His account begins with what he calls the "wars of the consuls" during the long period of Ottoman rule, 1516-1917. He focuses on diplomatic intrigues between the French, Germans, English, Greeks, and Russians to attain what he calls "spiritual imperialism," or religious primacy, over a city that is holy to all of Christianity's competing sects. Jerusalem entered a new phase when the Ottomans lost control of the city in 1917 to the British, who ruled it until 1948. Those three decades saw Jews and Muslims exert to establish rights over the city; during this time, the "spiritual imperialism" from outside largely waned. In retrospect, this would have been the moment to internationalize Jerusalem, but when the British relinquished their control in 1948, it was too late. Muslims and Jews were making war plans, which included control over Jerusalem.

While Wasserstein describes the centrality of Jerusalem in the subsequent Arab-Israeli conflict, he notes that for much of the twentieth century, Palestinians did not stress "Jerusalem as a priority." After the 1964 founding of the Palestine Liberation Organization (PLO) in Jerusalem, the movement "placed curiously little emphasis on the city." It was not until the Palestinian intifada of 1987-92 that Jerusalem became synonymous with the Palestinian cause. Today, Palestinian political leaders and terror groups iterate their intentions to form a state with "its capital in Jerusalem."

Indeed, the Oslo diplomacy crumbled in 2000 in part due to Palestinian intransigence over Jerusalem. The Israelis, for their part, will likely not budge on the issue, particularly in light of a 1980 Israeli law stating that the city, "complete and united, is the capital of Israel." Hence, as the Palestinian-Israeli conflict drags on, the well-documented account in Divided Jerusalem is likely to remain salient for years to come.
..............................
▸ **What you will do**
According to the review of Divided Jerusalem, in what year and in which city was the Palestine Liberation Organization founded?

▸ **Dataset excerpt**
..............................
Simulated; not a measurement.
{"formula": "CaMg30ZnO32", "space_group": "P4/mmm", "property": "effective masses", "method": {"name": "r²SCAN without spin–orbit coupling or phonons, as the bare bands' conductivity masses, averaged over each edge's carriers at 300 K", "program": "The DFT code and BoltzTraP2 26.3.1", "known_error": "In our tests against HSE06 with spin–orbit coupling, r²SCAN's mean masses were 8% off for the electrons of 12 semiconductors and 13% off for the holes of nine, which were mostly too light."}, "notes": ["A carrier's mass is the harmonic mean over directions.", "The distance to the next band is the least at one k-point, among the states within 0.1 eV of the edge.", "The calculated cell is nearly 32 copies of a smaller one. That folds the bands, so the next band can be the same one, brought from another wavevector.", "The remaining notes are on the crystal's structure and ground state.", "The gap in r²SCAN is typically 20 to 30% too narrow, by our tests."], "values": {"electron_mass_mₑ": 0.37, "electron_masses_by_direction_mₑ": {"in the ab plane": 0.38, "along c": 0.37}, "electron_density_of_states_mass_mₑ": 0.37, "effective_density_of_conduction_states_at_300_K_per_cm3": 5.6e+18, "distance_to_the_next_conduction_band_eV": 2.24, "hole_mass_mₑ": 2.1, "hole_masses_by_direction_mₑ": {"in the ab plane": 23, "along c": 0.73}, "hole_density_of_states_mass_mₑ": 5.4, "effective_density_of_valence_states_at_300_K_per_cm3": 3.1e+20, "distance_to_the_next_valence_band_eV": 0.31}, "structure": {"cell": {"a": 8.467, "c": 8.448}, "sites": [["Ca", "1a", 0, 0, 0], ["Mg", "1c", 0.5, 0.5, 0], ["Mg", "1d", 0.5, 0.5, 0.5], ["Mg", "2e", 0, 0.5, 0.5], ["Mg", "2f", 0, 0.5, 0], ["Mg", "4j", 0.253, 0.253, 0], ["Mg", "4k", 0.2502, 0.2502, 0.5], ["Mg", "8s", 0.2535, 0, 0.2533], ["Mg", "8t", 0.2503, 0.5, 0.2504], ["Zn", "1b", 0, 0, 0.5], ["O", "2g", 0, 0, 0.2619], ["O", "2h", 0.5, 0.5, 0.2504], ["O", "4i", 0, 0.5, 0.2516], ["O", "4l", 0.2624, 0, 0], ["O", "4m", 0.2563, 0, 0.5], ["O", "4n", 0.2522, 0.5, 0], ["O", "4o", 0.251, 0.5, 0.5], ["O", "8r", 0.2497, 0.2497, 0.2501]], "relaxed_in": "r²SCAN", "starting_structure": "a calculated one from the Materials Project"}, "ground_state": {"method": "r²SCAN", "program": "dft", "energy_above_hull_meV_per_atom": 19, "magnetic_order": "none"}, "run_times": {"this_property": ["r²SCAN single point with band energies, 5 runs (64 atoms, 3×3×3 k-mesh): from 21 s (bands at 18 k-points) to 4.9 min (bands at 320 k-points) on 16 vCPUs (Intel Xeon), summing to 13 min.", "BoltzTraP2, band interpolation and Boltzmann transport (64 atoms, 5 bands, 351 irreducible k-points): 3 s on 4 vCPUs (AMD EPYC).", "Together these used 3.5 vCPU-hours."]}}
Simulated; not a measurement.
{"formula": "Os", "space_group": "P6_3/mmc", "property": "relaxed structure and ground state", "method": {"name": "B3LYP", "program": "dft", "in_general": "The crystal is relaxed with density functional theory in a plane-wave PAW code, using B3LYP, a hybrid functional that was fitted to molecules, with a fifth of exact exchange, with spin. DFT starts from a learned potential's guess (PET-MAD or PET-OMat) where that lies near the starting structure, and from the starting structure too where the guess goes far. A few collinear magnetic orders are tried wherever a moment survives, and the relaxation keeps the starting symmetry unless such an order lowers it. All this is at 0 K, for perfectly ordered crystals, without zero-point energy, spin–orbit coupling, a Hubbard U or long-range dispersion forces. Here r²SCAN relaxes each crystal first and searches its magnetic orders. B3LYP then relaxes it again on a coarser k-mesh, and its energy is corrected to the usual mesh by the change that r²SCAN shows between the two. In HSE06, where we tested it, that leaves an error of about 2 meV per atom in an insulator, and up to 20 in a metal. Where both functionals give a crystal no moments and a gap of over 0.15 eV, and r²SCAN shows that the coarser mesh displaces its structure, that is corrected in the same way."}, "notes": ["B3LYP began from r²SCAN's result, and ran on a coarser k-mesh. Its energy is corrected to the usual mesh by the change that r²SCAN shows between the two, which in a metal leaves it uncertain by 5 to 20 meV per atom."], "values": {"volume_Å3_per_atom": 14.37, "density_g_per_cm3": 21.98, "formation_energy_eV_per_atom": 0.0, "band_gap_eV": 0.0, "magnetic_order": "none"}, "structure": {"cell": {"a": 2.767, "c": 4.336}, "sites": [["Os", "2c", "1/3", "2/3", 0.25]], "relaxed_in": "B3LYP", "starting_structure": "a measured one from the Crystallography Open Database", "before_relaxation": {"space_group": "P6_3/mmc", "cell": {"a": 2.734, "c": 4.32}, "sites": [["Os", "2c", "1/3", "2/3", 0.25]]}}, "measured": ["Measured at an unlisted temperature: a = 2.734 Å and c = 4.320 Å (Zapiski Vserossijskogo Mineralogicheskogo Obshchestva 127, 41, 1998; COD 9017843). The relaxed volume is 2.8% larger."], "notes_on_the_results": {"notes": ["Relaxed Os: space group P6_3/mmc, 2 atoms in the primitive cell, 14.37 Å³ per atom, 21.98 g/cm³", "Neighbours: Os has 12 Os (6 at 2.69 and 6 at 2.77 Å) [anticuboctahedron].", "Formation energy: 0.000 eV per atom, from hcp Os (space group P6_3/mmc).", "Magnetism: no moments. No lower state with moments came from a search in r²SCAN, or from a start with high spins in B3LYP.", "r²SCAN had relaxed the crystal to 14.01 Å³ per atom.", "Band gap (B3LYP): none, so it is a metal."]}, "run_times": {"this_calculation": ["r²SCAN single point, 5 runs (2 atoms): from 2 s (1,764 k-points) to 16 s (2,250 k-points, spin-polarised, light settings) on 4 vCPUs (Intel Xeon), summing to 35 s.", "r²SCAN relaxation, 2 runs (2 atoms, 4 steps): 20 s (3,888 k-points) and 33 s (8,640 k-points) on 4 vCPUs (Intel Xeon).", "B3LYP single point, 3 runs (2 atoms, 1,764 k-points): from 47 s to 3.8 min (spin-polarised) on 16 vCPUs (Intel Xeon), summing to 8.0 min.", "B3LYP relaxation (2 atoms, 1,764 k-points, 5 steps): 89 s on 16 vCPUs (AMD EPYC).", "Together these used 2.6 vCPU-hours."]}}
..............................
▸ **Solution for this task**
It was founded in 1964 in Jerusalem.